Introduction:

In my quest to find a reliable tool that can show per-process swap usage, I stumbled upon a program called smem. Although smem does the job well, it took around 1.5 seconds to run, with the runtime depending on the number of open processes. smem works by parsing /proc/<pid>/smaps and summing specific fields. To improve upon this, I developed my own version called zmem, inspired by memory management mechanics like zram and zswap. My initial Rust implementation already showed a significant performance boost, taking approximately 600ms to run. However, I wanted to optimize it further to create a continuous monitoring software. In this blog post, I will describe my journey of optimizing zmem and the techniques I employed to achieve it.

Initial Rust Implementation:

As a newcomer to Rust, I started by writing a simple implementation of zmem. I followed a similar approach as smem, but aimed to optimize it from the very beginning. My initial implementation took around 600ms to run, which was already a significant improvement over smem. However, I wanted to push the limits and achieve even better performance.
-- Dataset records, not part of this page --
Ge 4.162 12.588 7.369
Cs 10.497 4.146 7.528
Cs 10.215 11.195 7.533
Ge 0.528 4.292 7.842
Ge 6.239 10.991 7.854
Cs 6.195 3.486 9.106
Cs 0.587 10.306 9.09
Ge 1.062 6.402 9.344
Ge 2.557 4.37 9.355
Ge 4.228 11.062 9.352
Ge 5.757 13.054 9.455
Cs 2.387 0.703 10.249
Cs 4.507 7.475 10.169
Cs 11.384 7.501 10.375
Cs 9.077 0.697 10.725
Ge 12.654 13.241 11.118
Cs 12.964 3.429 11.227
Ge 9.38 4.382 11.153
Ge 7.918 6.422 11.171
Cs 7.554 10.208 11.327
Ge 11.188 11.203 11.251
Ge 7.333 4.255 12.582
Ge 13.31 11.145 12.599
Cs 3.588 4.423 12.906
Cs 3.442 11.153 12.908
Ge 9.414 5.728 13.279
Ge 11.24 12.664 13.308
Mg 0.078 0.029 13.624

Ge in place of one Mg atom (Cs24Ge33Mg3, charge -2, atomic moments summing to 0.7 μB), relaxed in r2SCAN:
60
Lattice="13.6933 0 0 0 13.6933 0 0 0 13.6933" pbc="T T T"
Ge 0.008 -0.001 0.002
Ge 4.326 7.936 0.412
Ge 2.64 1.151 0.617
Cs 10.312 9.204 0.594
Cs 10.48 2.274 0.662
Ge 6.426 9.443 0.992
Ge 0.616 2.65 1.122
Cs 0.647 10.463 2.292
Cs 6.224 3.339 2.383
Ge 5.837 7.351 2.526
Ge 4.378 9.403 2.45
Ge 1.137 0.649 2.642
Ge 2.705 2.744 2.692
Cs 2.385 6.24 3.344
Cs 11.413 13.026 3.259
Cs 4.471 13.113 3.371
Cs 9.239 6.112 3.457
Ge 7.916 0.432 4.316
Ge 12.693 7.284 4.256
Ge 11.207 9.311 4.314
Ge 9.413 2.448 4.379
Cs 7.558 10.269 4.433
Cs 13.103 3.415 4.461
Ge 7.366 2.539 5.842
Ge 13.242 9.378 5.782
Cs 3.403 9.291 6.109
Cs 3.382 2.414 6.201
Ge 9.44 0.976 6.418
Ge 11.153 7.833 6.354
Mg 0.002 6.846 6.845
Mg 6.85 13.692 6.846
Ge 2.545 5.859 7.335
Ge 4.258 12.717 7.276
Cs 10.314 11.277 7.488
Cs 10.295 4.403 7.581
Ge 6.331 11.151 7.849
Ge 0.456 4.314 7.905
Cs 0.595 10.282 9.223
Cs 6.141 3.421 9.257
Ge 4.285 11.245 9.313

Here’s a snippet of the initial implementation:

pub struct ProcessMemoryStats {
    pub pid: u32,
    pub username: String,
    pub command: String,
    pub swap: u64,
    pub uss: u64,
    pub pss: u64,
    pub rss: u64,
}
 
impl ProcessMemoryStats {
...
    pub fn update(&mut self, pid: u32) -> Result<(), AnyError> {
        let mut file = File::open(format!("/proc/{}/cmdline", pid))?;
        let mut contents = String::new();
        file.read_to_string(&mut contents)?;
        self.command = contents.replace("\0", " ");
        if self.command.len() > 50 {
            self.command.truncate(50);
        }
        self.pid = pid;
        let mut file = File::open(format!("/proc/{}/smaps", pid))?;
        let mut contents = String::new();
        file.read_to_string(&mut contents)?;
        let lines: Vec<&str> = contents.lines().collect();
        for line in lines {
            let mut split = line.split_whitespace();
            let key = split.next().ok_or("bad file format")?;
            let value = split.next().ok_or("bad file format")?;
            match key {
                "Swap:" => self.swap += value.parse::<u64>()?,
                "Pss:" => self.pss = value.parse()?,
                "Rss:" => self.rss = value.parse()?,
                "Private_Clean:" => self.uss += value.parse::<u64>()?,
                "Private_Dirty:" => self.uss += value.parse::<u64>()?,
                _ => (),
            }
        }
 
        Ok(())
    }
...
}
 

Profiling with Cargo Flamegraphs:

To identify bottlenecks in my code, I turned to Cargo’s built-in flamegraphs. Generating a flamegraph was as easy as running cargo flamegraph. The flamegraph helped me visualize the performance of different parts of my code.

Optimizing Update Function:

One of the first issues I discovered was that I was calling the update function twice, without any apparent reason. By removing one of the redundant calls, I managed to bring the runtime down to around 300ms.

Parallelizing Update Function:

Next, I parallelized the Update function using tokio, so that each reading operation on /proc/<pid>/smaps was performed asynchronously. This change resulted in a significant performance improvement, reducing the runtime to just 70ms.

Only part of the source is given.